The basic steps are:

1. Model the grid as a directed graph, with vertices corresponding to (cell, direction) pairs, edges mapping one state to the next, and a “sink” vertex with an edge back to itself corresponding to running off the grid. Introducing an obstacle means eliminating at most four edges from the graph and adding new edges from the same origins.

2. The resulting graph is close enough to a set of disjoint trees that an adaptation of a lowest-common-ancestor algorithm lets us find the distance between any two vertices with linear-time preprocessing and constant-time queries. This allows an O(|T|) answer to the question: Given a starting vertex s and a set T of target vertices, which target vertex, if any, will the path from s reach first?

3. Using the algorithm from (2), for every possible obstacle placement, simulate movement on the graph by repeatedly finding and following the first new edge accessible in some number of steps from the current position. Our preprocessing lets us make every such jump in constant time. After a few such movements, we'll know if the new edges form a loop.

Let's look at each of these in turn.

════

EXERCISE GOAL:
Does each statement agree with the grid passage above? Answer yes or no and quote the deciding words.
1. The sink vertex has an edge back to itself.
2. Introducing an obstacle eliminates at least five edges from the graph.
3. After preprocessing, each jump in the simulation takes constant time.

════

Predictions of a model fitted to DFT for possibly hypothetical materials (not first-principles results):

Within ML-r²SCAN+U and HSE06, cubic Rb<sub>3</sub>Co<sub>2</sub>F<sub>7</sub> [No. 198] is found to have a hydrostatic charge coefficient d<sub>h</sub> (absolute value) of 0.08 pC/N.

tetragonal PrErZr<sub>2</sub>P<sub>4</sub> [No. 99] was studied in ML-r2SCAN meta-GGA, where its lowest Drude plasma frequency equals 4.25 eV.

Within ML-r2SCAN meta-GGA, orthorhombic TiRuSi [No. 62] is found to have an interband ε<sub>2</sub> at 2 eV of 26.7.

tetragonal Ba<sub>2</sub>NbSi<sub>3</sub>Tc<sub>2</sub>Au<sub>2</sub> [No. 123] was studied in ML-r2SCAN meta-GGA, where its interband ε<sub>2</sub> at 1 eV equals 19.2.

Within ML-r²SCAN+rVV10, non-crystalline (SiO<sub>2</sub>)<sub>0.385</sub>(HfO<sub>2</sub>)<sub>0.373</sub>(Al<sub>2</sub>O<sub>3</sub>)<sub>0.155</sub>(Y<sub>2</sub>O<sub>3</sub>)<sub>0.087</sub> (remark: a learned potential made the glass) is found to have a mean bond length ⟨d⟩ of 1.961 Å.

Within ML-r²SCAN+rVV10, 2H delafossite AgAlO<sub>2</sub>(10-10) covered by orthorhombic BaMgF<sub>4</sub>(010) is found to have a minimum interfacial distance of 2.13 Å.

Within ML-r²SCAN+rVV10, tetragonal InAlSeCl<sub>4</sub> [No. 82] is found to have a valence band DOS mass of 16.1 m₀.

tetragonal Mg<sub>2</sub>CuBi<sub>2</sub> [No. 139] was studied in ML-r2SCAN meta-GGA, where its ρ<sub>calc</sub> equals 7.30 g/cm3.

Within ML-r²SCAN+U, Cu2NiMnO4 [P2/m] is found to have an average volume per atom of 10.8 A^3/atom.

ZrTiNi6 [P63/mmc] was studied in ML-r2SCAN meta-GGA, where its speed of sound (transverse waves) equals 3.34 km s⁻¹.

O8 Pr1 Se2 Tl1 [P4/nnc] was studied in ML-r2SCAN meta-GGA, where its energy separation between the two lowest conduction bands equals 0.31 eV.

cubic Ag<sub>2</sub>Rh<sub>6</sub>Se<sub>2</sub>S<sub>3</sub> [No. 215] was studied in ML-r2SCAN meta-GGA (remark: probably metallic, and in good metals electrons carry most of the heat), where its lower limit of lattice thermal conductivity equals 0.739 W/m·K.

════

EXERCISE OUTPUT:
1. Yes: "a “sink” vertex with an edge back to itself"
2. No: "Introducing an obstacle means eliminating at most four edges from the graph"
3. Yes: "Our preprocessing lets us make every such jump in constant time."